Communication Latency
The latency of a communication system is the minimum time taken to
transmit one object, including any send and receive software overhead. Latency is very
important in parallel processing because it determines the minimum useful grain/block
size, the minimum run time for a segment of code to yield speed-up through parallel
execution. Basically, if a segment of code runs for less time than it takes to transmit
its result value (i.e., latency), executing that code segment serially on the processor
that needed the result value would be faster than parallel execution; serial execution
would avoid the communication overhead.
Message Passing
Message passing is a model for interactions between processors
within a parallel system. In general, a message is constructed by software on one
processor and is sent through an interconnection network to another processor, which then
must accept and act upon the message contents. Although the overhead in handling each
message (latency) may be high, there are typically few restrictions on how much
information each message may contain. Thus, message passing can yield high bandwidth
making it a very effective way to transmit a large block of data from one processor to
another. However, to minimize the need for expensive message passing operations, data
structures within a parallel program must be spread across the processors so that most
data referenced by each processor is in its local memory... this task is known as data
layout.
Shared Memory
Shared memory is a model for interactions between processors within
a parallel system. Systems like the multi-processor Pentium machines running Linux
physically share a single memory among their processors, so that a value written to shared
memory by one processor can be directly accessed by any processor. Alternatively,
logically shared memory can be implemented for systems in which each processor has it own
memory by converting each non-local memory reference into an appropriate inter-processor
communication. Either implementation of shared memory is generally considered easier to
use than message passing. Physically shared memory can have both high bandwidth and low
latency, but only when multiple processors do not try to access the bus simultaneously;
thus, data layout still can seriously impact performance, and cache effects, etc., can
make it difficult to determine what the best layout is.
Aggregate Functions
In both the message passing and shared memory models, a
communication is initiated by a single processor; in contrast, aggregate function
communication is an inherently parallel communication model in which an entire group of
processors act together. The simplest such action is a barrier synchronization, in which
each individual processor waits until every processor in the group has arrived at the
barrier. By having each processor output a datum as a side-effect of reaching a barrier,
it is possible to have the communication hardware return a value to each processor which
is an arbitrary function of the values collected from all processors. For example, the
return value might be the answer to the question "did any processor find a
solution?" or it might be the sum of one value from each processor. Latency can be
very low, but bandwidth per processor also tends to be low. Traditionally, this model is
used primarily to control parallel execution rather than to distribute data values.
Collective Communication
This is another name for aggregate functions, most often used when
referring to aggregate functions that are constructed using multiple message-passing
operations.
SMP
SMP (Symmetric Multi-Processor) refers to the operating system
concept of a group of processors working together as peers, so that any piece of work
could be done equally well by any processor. Typically, SMP implies the combination of
MIMD and shared memory. In the IA32 world, SMP generally means compliant with MPS (the
Intel MultiProcessor Specification); in the future, it may mean "Slot 2".
SWAR
SWAR (SIMD Within A Register) is a generic term for the concept of
partitioning a register into multiple integer fields and using register-width operations
to perform SIMD-parallel computations across those fields. Given a machine with k-bit
registers, data paths, and function units, it has long been known that ordinary register
operations can function as SIMD parallel operations on as many as n, k/n-bit, field
values. Although this type of parallelism can be implemented using ordinary integer
registers and instructions, many high-end microprocessors have recently added specialized
instructions to enhance the performance of this technique for multimedia-oriented tasks.

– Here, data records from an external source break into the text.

Calculated properties

CuPt-ordered Ga2PAs, biaxially strained by +0.5% in the (0001) plane / HSE06 / calculated Eg (direct) 1.827 eV [measured: GaP0.5As0.5 (alloy, F-43m): smallest direct gap 2.04 eV (polycrystal, 1e+17 carriers per cm³, 300 K, electroreflectance)]
SrMg2SbBi (P3m1) / PBEsol / calculated Eg (direct) 0.980 eV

With DFT (r2SCAN), we obtain for ordered In₀.₆Al₀.₄N (space group I4̄m2) a formation energy of -0.63 eV per atom.

With DFT (r2SCAN), we obtain for BeZnSe₂ (space group Pna2₁) (under an applied pressure of 3 GPa) a longest distance from Be to its first shell of neighbours of 2.222 Å and a change in volume of -3.787 %.

Calculations on Li₅VO₅ (space group C2/m) (with the lattice vectors of Li₅NbO₅) with r2SCAN+D3(BJ)-ATM yield a calculated band gap of 1.68 eV.

With PET-OMat-S (machine-learned potential), we obtain for SrPd₄In (space group F4̄3m) a shear modulus (Hill average) of 29.96 GPa, a Young's modulus (Hill average) of 81.47 GPa, an elastic constant C11 of 130.2 GPa, an elastic constant C12 of 79.77 GPa, an elastic constant C44 of 33.64 GPa and a Poisson's ratio (Hill average) of 0.359.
Computed values

Task: estimate the PBEsol result for CdHgTe2 in P4/mmm (remark: doubtful: it includes the strain energy of another functional's geometry).
Answer: excess enthalpy over a mechanical mixture of Fm-3m CdTe and Fm-3m HgTe 0.650 meV/atom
Compound & Symmetry & Case & Method & Remark & Result \\
\hline
MgAl2GeN4 & I-42m & -1.5% biaxial strain in the (100) plane & MN15 & - & calculated electronic band gap 6.10 eV \\
tetragonal KNaCd2Bi2 & P4mm, No. 99 & - & r²SCAN & without LO-TO splitting & ω_max(Γ) 135 cm^-1 \\
monoclinic SiGe5P8 & Cc, No. 9 & - & r²SCAN & - & m_e* 0.42 m_e \\
monoclinic KNaIn2I4 & P2/m, No. 10 & - & PET-OMAD-S (machine-learned potential) & - & cell volume per atom 39.1 Å³ per atom \\
trigonal MgCd7SSe7 & P3m1, No. 156 & - & HLE17 & - & calculated electronic band gap 1.68 eV \\
monoclinic SnSi3Ge6 & Cm, No. 8 & strained +2.25% in shear between [010] and [100] & HSE06 & - & calculated smallest valence-to-conduction band gap at the same k-point 1.178 eV; strain energy 1.578 meV atom⁻¹; τ 0.974 GPa \\
trigonal ScAl3N4 & P3m1, No. 156 & +1% biaxial strain in (0001), no Poisson relaxation & PET-MAD-S 1.6 (machine-learned potential) & - & strain energy 3.014 meV atom⁻¹; average in-plane stress (tensile positive) 4.159 GPa \\
InAl2NP2 & I-4m2 & -1.5% uniaxial strain along [001] & WC & - & cell volume per atom 17.6 Å³ per atom \\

In addition to the Intel/AMD/Cyrix MMX (MultiMedia eXtensions), there are: Digital Alpha
MAX (MultimediA eXtensions), Hewlett-Packard PA-RISC MAX (Multimedia Acceleration
eXtensions), MIPS MDMX (Digital Media eXtension, pronounced "Mad Max"), and Sun
SPARC V9 VIS (Visual Instruction Set). Aside from the three vendors who have agreed on
MMX, all of these instruction set extensions are roughly comparable, but mutually
incompatible.
Attached Processors
Attached processors are essentially special-purpose computers that
are connected to a host system to accelerate specific types of computation. For example,
many video and audio cards for PCs contain attached processors designed, respectively, to
accelerate common graphics operations and audio DSP (Digital Signal Processing). There is
also a wide range of attached array processors, so called because they are designed to
accelerate arithmetic operations on arrays. In fact, many commercial supercomputers are
really attached processors with workstation hosts.
RAID
RAID (Redundant Array of Inexpensive Disks) is a simple technology
for increasing both the bandwidth and reliability of disk I/O. Although there are many
different variations, all have two key concepts in common. First, each data block is
striped across a group of n+k disk drives such that each drive only has to read or write
1/n of the data... yielding n times the bandwidth of one drive. Second, redundant data is
written so that data can be recovered if a disk drive fails; this is important because
otherwise if any one of the n+k drives were to fail, the entire file system could be lost.
A good overview of RAID in general is given at <http://www.dpt.com/uraiddoc.html>,
and information about RAID options for Linux systems is at
<http://linas.org/linux/raid.html>. Aside from specialized RAID hardware support,
Linux also supports software RAID 0, 1, 4, and 5 across multiple disks hosted by a single
Linux system; see the Software RAID mini-HOWTO and the Multi-Disk System Tuning mini-HOWTO
for details. RAID across disk drives on multiple machines in a cluster is not directly
supported.
IA32
IA32 (Intel Architecture, 32-bit) really has nothing to do with
parallel processing, but rather refers to the class of processors whose instruction sets
are generally compatible with that of the Intel 386. Basically, any Intel x86 processor
after the 286 is compatible with the 32-bit flat memory model that characterizes IA32. AMD
and Cyrix also make a multitude of IA32-compatible processors. Because Linux evolved
primarily on IA32 processors and that is where the commodity market is centered, it is
convenient to use IA32 to distinguish any of these processors from the PowerPC, Alpha,
PA-RISC, MIPS, SPARC, etc. The upcoming IA64 (64-bit with EPIC, Explicitly Parallel
Instruction Computing) will certainly complicate matters, but Merced, the first IA64
processor, is not scheduled for production until late 1999.
COTS
Since the demise of many parallel supercomputer companies, COTS (Commercial Off-The-Shelf) is commonly discussed as a requirement for parallel computing systems. Being fanatically pure, the only COTS parallel processing techniques using PCs are things like SMP Windows NT servers and various MMX Windows applications; it really doesn't pay to be that fanatical. The underlying concept of COTS is really minimization of development time and cost. Thus, a more useful, more common, meaning of COTS is that at least most subsystems benefit from commodity marketing, but other technologies are used where they are effective. Most often, COTS parallel processing refers to a cluster in which the nodes are commodity PCs, but the network interface and software are somewhat customized... typically running Linux and applications codes that are freely available (e.g., copyleft or public domain), but not literally COTS.